When I first opened the KDResearch software, with 5200 Kindle sub-categories, I thought the database was pretty thorough. For each test we did, the database seemed complete.
Then yesterday, I started stumbling over categories that are not there.
For example, “Naturopathy” which is a category of books I am personally interested as a reader. There are only two of them in my database, and nearly a dozen inside Amazon.
It flagged a shortcoming in my database.
My goal is to be 99.5% accurate in my representation of Amazon sub-categories. I’d say 100%, but Amazon techs are adding new sub-categories daily, and I simply cannot stay ahead of what is done on their side in real time.
Here is the shocking reality about Amazon. I just finished the process of cataloging the entire Amazon directory tree — including physical products. The physical products category tree will be going into a different website.
The final count is done. There are more than 75,000 individual sub-categories within Amazon. And many of us have discovered, some of the sub-sub-categories were incomplete on the original crawl.
I am in the process of adding two significant upgrades to the software, which I do believe will allow me to fill out more of those missing categories.
New Tool #1 will allow you to type in a keyword search query, and the software will find the top 100 best selling books related to that keyword, then the software will capture the directories listed for those top 100 books and document them for us.
This will allow me to capture all of the categories related to a specific keyword, and it will allow me to capture many of the missing categories.
New Tool #2 will allow the same process, but with a sub-category as a starting point. It will capture the top 100 books, and then map the categories used with those books.
Both tools are going to let me bring in categories that I might have missed on the first crawl — which was done with the Amazon API, which should have been complete, because the information was coming directly from Amazon.
Both of these tools will be found under the category “Stacked Searches” when they are complete. The reason they are going there is because getting the data for one keyword will result in 110 Amazon API calls, and Amazon currently throttles my requests to one per second. So “Stacked Searches” will require nearly two minutes of crawl time.
Because of the throttling and because of the volume of requests I expect on those tools, I have set it up in such a way that you make the initial request for the data, the software does the first ten API calls, then it returns you to the Search page, where you will see a list of “Your Searches”. Each keyword search request is attributed to an individual member, so that no one else can see what you are researching.
So, on the Search page, you will have a Search Box and a historical list of searches “you” have conducted previously. When the final piece of data has been collected, you will be able to re-open the search page and see a link to the results you wanted.

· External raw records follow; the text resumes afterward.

Calculated properties

Q: What does r2SCAN give for tetragonal MnAu14Sn (No. 123)?
A: The net spin moment is 0.29 μ_B/atom.

Q: What does rVV10 give for Pt2Cu3 (R-3m)?
A: The mean atomic volume is 14.0 Å³/atom.

Q: What does PBEsol give for BeAsP (Pna21)?
A: The E_form is -0.20 eV per atom.

Task: estimate the r2SCAN result for ZrTiSe6 (P-1).
Answer: calculated bandgap energy 0.42 eV

Q: What does PBEsol+SOC give for RhNi4 (I4/mmm)?
A: The calculated bandgap energy is 0.00 eV.

Q: What does PET-OMat-S (machine-learned potential) give for monoclinic NiGe2 (No. 12) (+3% [100] uniaxial strain, lateral dimensions fixed)?
A: The E_strain is 6.325 meV per atom and the uniaxial tensile stress (negative in compression) is 4.116 GPa.

Task: estimate the HSE06 result for rhombohedral ordered Ge1.5Si1.5N4 (No. 146).
Answer: calculated lowest direct band-gap energy E_dir 4.755 eV

Task: estimate the PBEsol+DMFT result for orthorhombic Hf2ZrVN4 (No. 47).
Answer: largest local d moment surviving at long times in the paramagnet 2.191 Bohr magnetons and largest instantaneous d-shell moment m_inst 2.556 Bohr magnetons

Q: What does HSE06 give for orthorhombic MnGeO2 (No. 36) (-1% biaxial strain parallel to (010))?
A: The net spin moment is 0.00 μ_B/atom.

Q: What does PBEsol give for Mn2HgGa (P4/mmm)?
A: The calculated bandgap energy is 0.00 eV.

Task: estimate the mBJ result for orthorhombic AsInO3 (No. 62).
Answer: calculated lowest direct band-gap energy E_dir 3.473 eV

Q: What does MACE-MPA-0 (machine-learned potential) give for Y3ScGa4O12 (Pm)?
A: The E_form is -2.83 eV per atom.

Q: What does HSE06 give for TiMnPtZn (I-4m2)?
A: The largest single-site spin moment (m_max) is 4.204 Bohr magnetons.

Task: estimate the TASK result for NaMnBi (P4/nmm).
Answer: largest single-site spin moment (m_max) 4.432 Bohr magnetons
Experimentally, it has an ordered moment of 4.5 μB (for Mn, give or take 0.1, at 16 K, by neutron diffraction).

Task: estimate the r2SCAN result for rhombohedral LaAlO3 (No. 167) (+1% biaxial strain parallel to (10-10)).
Answer: E_strain 1.879 meV per atom and mean in-plane stress (negative in compression) 3.562 GPa

Q: What does r²SCAN+D3(BJ) give for monoclinic TaPt2S3Se3 (No. 8) (+1.2% biaxial strain parallel to (100))?
A: The a-axis lattice constant is 12.82 Å, the unit-cell parameter b is 3.595 Å, the cell length c is 8.481 Å, the D_calc is 8.006 g/cm3, the average distance from each atom to its closest neighbor is 2.425 Å and the distance from tantalum to the closest atom in its first coordination shell is 2.329 Å.

Q: What does PBEsol give for y-Y2Si2O7 (under biaxial strain of +2% in the (001) plane, other dimensions fixed)?
A: The calculated bandgap energy is 5.06 eV.

Task: estimate the PBEsol result for orthorhombic RuRhCo6 (No. 25).
Answer: longest Rh–neighbour distance in the first coordination sphere 2.555 Å

Q: What does HSEsol give for TaRh (Pmma)?
A: The mean atomic volume is 15.2 Å³/atom.

Q: What does PBEsol give for tetragonal Ba2Ag4Sn3Pb (No. 115)?
A: The DOS within ~0.2 eV of E_F is 0.488 states/eV per atom.

Task: estimate the HSE06+D3(BJ) result for orthorhombic SbB2NAs2 (No. 44).
Answer: calculated bandgap energy 0.00 eV

Task: estimate the r2SCAN result for orthorhombic Al4N2AsSb (No. 25).
Answer: DOS within ~0.2 eV of E_F 0.193 states/eV per atom

Q: What does TM give for orthorhombic ZrNbCN (No. 51) (+0.5% biaxial strain parallel to (001))?
A: The DOS within ~0.2 eV of E_F is 0.245 states/eV per atom, the E_strain is 1.091 meV per atom and the mean in-plane stress (negative in compression) is 3.078 GPa.

Q: What does mBJ give for orthorhombic Mg4Mo3WN8 (No. 44) (-1% biaxial strain parallel to (001))?
A: The calculated lowest direct band-gap energy E_dir is 1.778 eV.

Formula & Symmetry & Functional & Remark & Formation energy [eV/atom] \\
\hline
RbSbO2 & C2/c & optB88-vdW & doubtful: it includes the strain energy of another functional's geometry & -1.64 \\
La2NiGa & R3m, No. 160 & MACE-MPA-0 (machine-learned potential) & doubtful: it relaxed to a cell whose proportions differ from the given one's by over 8% & -0.42 \\
HfNi4 & I4/m, No. 87 & MACE-MPA-0 (machine-learned potential) & - & -0.33 \\
ordered SrS0.5Se0.5 & R3m, No. 160 & DFT (PBEsol) & - & -2.05 \\
GaAlNP & P2221, No. 17 & DFT (r2SCAN) & - & -0.60 \\
AgAlSeS & I212121, No. 24 & PET-OMAD-S (machine-learned potential) & - & -0.66 \\
Co6Zn3Sn2Pb & Immm, No. 71 & DFT (r2SCAN) & - & 0.20 \\
MoRh2Zn & P4/mmm & optB86b-vdW & - & -0.32 \\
First-principles data

crystal  space group  case  functional  result
CdCoF5  Immm  ferromagnetic (001) planes stacked antiferromagnetically  r2SCAN  highest spin moment of any atom 3.263 Bohr magnetons; relative energy (reference: run with ferromagnetic initial moments) -3.99 meV per Co atom
Ga3In3As4Sb2  P3m1  -  PET-OMAD-S (machine-learned potential)  atomic volume 27 Å3/atom
Nb5Pt3  P-4m2  -  r2SCAN  electronic DOS in a window of about ±0.2 eV centered on the Fermi energy 1.164 states/eV per atom
Al7PBi2Sb4  R3m  -  r2SCAN  ΔEf -0.2 eV/atom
First-principles data

* LaTmO3 [Pnma], O vacancy, site 4c at 0.45 0.25 0.62, in the growth that favours it most: r2SCAN with HSE06 band edges (remark: further charges may be stable) E_form (E_F at midgap) -0.18 eV
* FeZn13 [C2/m], (100) surface, ending in Zn over 2 Zn: r²SCAN work function Φ 4.39 eV
* CaPbO3 [Pnma], (010) surface, ending in O over Pb, from the bulk band edges: HSE electron affinity χ 4.99 eV
* perovskite YFeO3, (001) face, terminated by 2 O over O, from the bulk band edges: r2SCAN+U ionization potential 5.90 eV
* fluorite-type PtSn2 [Fm-3m], (110) surface, ending in half a plane of PtSn2 over PtSn2: r²SCAN Pt surface-atom displacement along the outward normal, referenced to the slab center -0.37 angstrom, Sn surface-atom displacement along the outward normal, referenced to the slab center -0.12 angstrom
* MgCuAs [P4/nmm], C on As's site: HSE acceptor ionization energy (0/−) 0.00 eV, (0/−) CTL below the CBM 0.23 eV
* InGa3O6 [P-1], In vacancy, in the growth that favours it most: r2SCAN with HSE06 band edges E_form (E_F at midgap) 5.86 eV
* InAl4Sb5 [No. 44], Co_In defect: r2SCAN+rVV10 with HSE06 band edges acceptor ionization energy (0/−) 0.03 eV, (0/−) CTL below the CBM 1.57 eV, (−/2−) CTL above the VBM 1.35 eV, (−/2−) CTL below the CBM 0.25 eV
* BaNiF4 [No. 36], (100) face, terminated by BaNiF4 over BaNiF4: r2SCAN+U onset of empty surface states below the bulk CB edge 0.61 eV, direction-averaged surface stress (tensile positive) 0.9 N/m
* bismite (Bi2O3), (010) face, terminated by O over Bi: r²SCAN γ_surf 0.29 J m⁻²
* B4 ZnO, Al_Zn-S_O: r²SCAN binding energy E_b for Al_Zn^{+} + S_O^{0} -> (Al_Zn-S_O)^{+} (positive means attraction) -0.54 eV
* MgZr2C [No. 194], (10-10) face, terminated by Mg (out of MgZr2) over 2 Zr (out of MgZr2) and 2 C: r²SCAN work function Φ 3.64 eV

When I gather the book-related data, that information will only be updated once a day.
As I am able to archive more and more book data, some of the searches will go more quickly, because I will be able to pull from archived data instead of fresh Amazon API calls.
The bottom line on “Stacked Searches” is that I can use it to fill out more of the missing categories, but for you, it brings an added advantage. “Stacked Searches” will allow you to see what categories are serving the Top 100 Best Selling Books on a keyword search or sub-category search, giving you the ability to dig even deeper into the data.
When request volume is high, “Stacked Searches” might take a few minutes to yield results. When request volume is low, I should be able to get it down to close to a minute.
Later in the week, I plan on adding a submission box that allows us to add sub-categories not represented and put them into the database for a re-crawl.